Legal
Citi in Talks to Settle US Debt Sale Fraud Case - Report

Citi is in talks over a $5 billion legal settlement to claims that it fraudulently sold auction rate securities to thousands of its savers, according to The Independent newspaper.
Customers were told the debt instruments were the equivalent of cash, but the collapse of the market in February left them holding securities that they have been unable to sell, according to allegations by Andrew Cuomo, the attorney-general of New York state.
The bank, already one of the hardest-hit by the credit market turmoil, is understood to be discussing a settlement that would involve it buying up to $5 billion of the frozen securities and paying a fine of around $100 million.
Mr Cuomo has threatened to bring a multi-billion dollar lawsuit against Citi unless an agreement is reached quickly. UBS, the Swiss bank which is already being sued by Mr Cuomo, is also in similar settlement talks.
A Citi spokeswoman said it had "acted in good faith and in the best interests of our clients both before and since auctions began to fail, and there is simply no basis for claims to the contrary". UBS also said it denies Mr Cuomo's allegations.

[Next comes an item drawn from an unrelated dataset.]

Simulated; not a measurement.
{"formula": "Ge5Si11", "space_group": "P1", "property": "point defect", "of": {"defect": "N on Ge's site", "site": ["Ge", "1a", 0.0026, 0.8747, 0.3741]}, "method": {"name": "DD-RSH-CAM supercell at one k-point, with the atoms held where r²SCAN left them after a search in PBEsol, and corrected for its size", "program": "VASP 6.6.1, with our DFT code for the band gap and the permittivities, and pydefect 0.10.1 for the correction", "known_error": "Seventeen donors' levels were 0.19 eV from measured ones on average, but the six deeper than 0.1 eV were 0.4 off and the worst 1.7."}, "notes": ["Only the nearest neighbours are listed, so longer bonds may be left out."], "caution": "Some of these results are doubtful; see the notes after them.", "structure": {"cell": {"a": 6.746, "b": 10.303, "c": 10.304, "alpha": 81.78, "beta": 83.73, "gamma": 70.9}, "sites": [["Ge", "1a", 0, 0, 0], ["Ge", "1a", 0.0012, 0.2508, 0.2502], ["Ge", "1a", 0.0026, 0.8747, 0.3741], ["Ge", "1a", 0.3693, 0.6746, 0.7389], ["Ge", "1a", 0.3714, 0.4253, 0.4812], ["Ge", "1a", 0.3719, 0.0438, 0.6136], ["Ge", "1a", 0.4946, 0.4347, 0.6924], ["Ge", "1a", 0.5025, 0.1852, 0.4356], ["Ge", "1a", 0.8723, 0.7317, 0.5513], ["Ge", "1a", 0.8784, 0.3564, 0.674], ["Si", "1a", 0.0007, 0.6251, 0.1264], ["Si", "1a", 0.0001, 0.375, 0.8794], ["Si", "1a", 0.3711, 0.2931, 0.8656], ["Si", "1a", 0.3738, 0.547, 0.1103], ["Si", "1a", 0.3793, 0.17, 0.2312], ["Si", "1a", 0.3799, 0.7965, 0.3584], ["Si", "1a", 0.379, 0.9192, 0.9876], ["Si", "1a", 0.4967, 0.8105, 0.562], ["Si", "1a", 0.4994, 0.3132, 0.0637], ["Si", "1a", 0.4984, 0.0608, 0.8182], ["Si", "1a", 0.5018, 0.9369, 0.188], ["Si", "1a", 0.502, 0.5654, 0.3093], ["Si", "1a", 0.5016, 0.6868, 0.9424], ["Si", "1a", 0.8707, 0.2367, 0.0467], ["Si", "1a", 0.8692, 0.9836, 0.7971], ["Si", "1a", 0.8729, 0.8577, 0.1716], ["Si", "1a", 0.8732, 0.4874, 0.2966], ["Si", "1a", 0.874, 0.608, 0.9261], ["Si", "1a", 0.878, 0.1089, 0.4239], ["Si", "1a", 0.9922, 0.7503, 0.7564], ["Si", "1a", 0.9958, 0.4991, 0.4983], ["Si", "1a", 0.9956, 0.1209, 0.6269]], "relaxed_in": "r²SCAN", "starting_structure": "a calculated one from the Open Quantum Materials Database"}, "values": {"host_band_gap_eV": 1.0, "stable_charges": [1, 0, -1], "transition_levels": [{"charges": "+1/0", "above_valence_band_eV": 0.03, "below_conduction_band_eV": 0.97}, {"charges": "0/-1", "above_valence_band_eV": 0.68, "below_conduction_band_eV": 0.33}]}, "ground_state": {"method": "r²SCAN", "program": "our DFT code", "energy_above_hull_meV_per_atom": 7, "magnetic_order": "none"}, "notes_on_the_results": {"notes": ["Charges from +1 to −1 were calculated, in a supercell of 64 atoms whose images lie 10.3 Å apart. There, at one mean-value k-point, away from Γ, VASP relaxed eleven defect structures with PBEsol, and then, with r²SCAN, the best at each charge that the defect held. A relaxation stops, often at its first step in the second functional, once it is predicted to gain under 4 meV more in the first or 8 meV in the second, and that gain is counted. One that runs out of steps may have up to 50 meV left. The size correction (after Kumagai and Oba) uses a static permittivity of 12.6 to 12.7 by axis. Of three sites it is on the one that is lowest at a charge of +1, by 0.08 and 0.28 eV in PBEsol. Its other charges were started only there, and on another site its levels may differ. Of the ten sites that Ge has, only three were calculated.", "VASP then ran DD-RSH-CAM on three of the defect's structures and on the perfect cell, with the atoms held. Those are the states that were stable in r²SCAN or might become so, and the hybrid hasn't tested any other charge. The valence-band top is the perfect cell's highest level, moved by r²SCAN's step from its k-point to the true top, and the gap of 1.0 eV is DD-RSH-CAM's by our DFT code. DD-RSH-CAM's share of exact exchange falls from 100% at short range to 8% at long range, which is the inverse of the crystal's electronic permittivity, and is half way between at 0.4 Å.", "As the Fermi level rises through the gap, the defect's charge goes from +1 to 0, then −1. (+1/0) lies 0.03 eV above the valence-band top and 0.97 eV below the conduction-band bottom. (0/−1) lies 0.68 eV above the valence-band top and 0.33 eV below the conduction-band bottom.", "Counting from the valence-band top, the study from r²SCAN's energies, in HSE06's gap of 1.1 eV, has (+1/0) at 0.02 eV; (0/−1) at 0.68 eV. That puts (+1/0) 1.06 eV and (0/−1) 0.40 eV below HSE06's conduction-band bottom.", "At a charge of +1, it has 3 Si at 1.95 to 1.98 Å and 1 Ge at 2.33 Å, where Ge had 3 Si at 2.40 Å and 1 Ge at 2.45 Å. At a charge of 0, with one unpaired electron and 59% of the atoms' spin on one Ge, it has 3 Si at 1.85 Å, where Ge had 3 Si at 2.40 Å and 1 Ge at 2.45 Å (of which 1 Ge is now 3.17 Å away), and lies 0.6 Å off the site. At a charge of −1, it has 3 Si at 1.83 Å, where Ge had 3 Si at 2.40 Å and 1 Ge at 2.45 Å (of which 1 Ge is now 3.10 Å away), and lies 0.8 Å off the site.", "The level (+1/0) lies so near the valence-band top that the charge +1 may not be stable.", "The remaining notes are on the crystal's structure and ground state.", "At its size, the gap in r²SCAN is typically 20 to 40% too narrow, by our tests, and can be under half the real one."]}, "run_times": {"this_property": ["Our DFT code, r²SCAN DFPT permittivity and Born charges with their ground state (32 atoms, 40 k-points, 105-point k-mesh for the density and further k-points of its own for the field's response): 18 min on 16 vCPUs (AMD EPYC).", "Our DFT code, RPA@r²SCAN dielectric matrix at one q-point with its ground state (32 atoms, 2 k-points, 2,788 empty bands, 100 eV screening cutoff): 4.7 min on 16 vCPUs (AMD EPYC).", "Our DFT code, DD-RSH-CAM single point (32 atoms, 16 k-points): 5.8 min on 32 vCPUs (AMD EPYC).", "Our DFT code, DD-RSH-CAM's screened stand-in single point with band energies (32 atoms, 16 k-points, bands at 7 k-points): 11 min on 32 vCPUs (AMD EPYC).", "Our DFT code, r²SCAN single point (32 atoms, 18 k-points): 14 s on 16 vCPUs (AMD EPYC).", "Our DFT code, HSE06 single point with band energies (32 atoms, 16 k-points, bands at 7 k-points): 7.6 min on 32 vCPUs (AMD EPYC).", "Our DFT code, r²SCAN single point with band energies (32 atoms, 32 k-points, bands at 4 k-points): 20 s on 16 vCPUs (AMD EPYC).", "Our DFT code, r²SCAN DFPT Γ-point phonons, permittivity and Born charges with their ground state (32 atoms, 40 k-points, 105-point k-mesh for the density and further k-points of its own for the field's response): 24 min on 16 vCPUs (AMD EPYC).", "pydefect, finite-size charge corrections, 12 runs: 2 to 3 s each on 4 vCPUs (AMD EPYC), summing to 25 s.", "Its runs, timed or not, include those on the perfect crystal, and the semilocal search for the defect's structures."]}}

An auction-rate security is a bond whose interest rate is not fixed but set at a weekly or monthly auction, when existing holders can sell the bonds. For more than 20 years, Wall Street banks acted as market-makers, stepping in to buy the bonds at auction if demand was weak, so that holders could cash out. But amid the spiralling credit crisis, they stopped acting as buyers of last resort and since then almost 60 per cent of auctions have failed.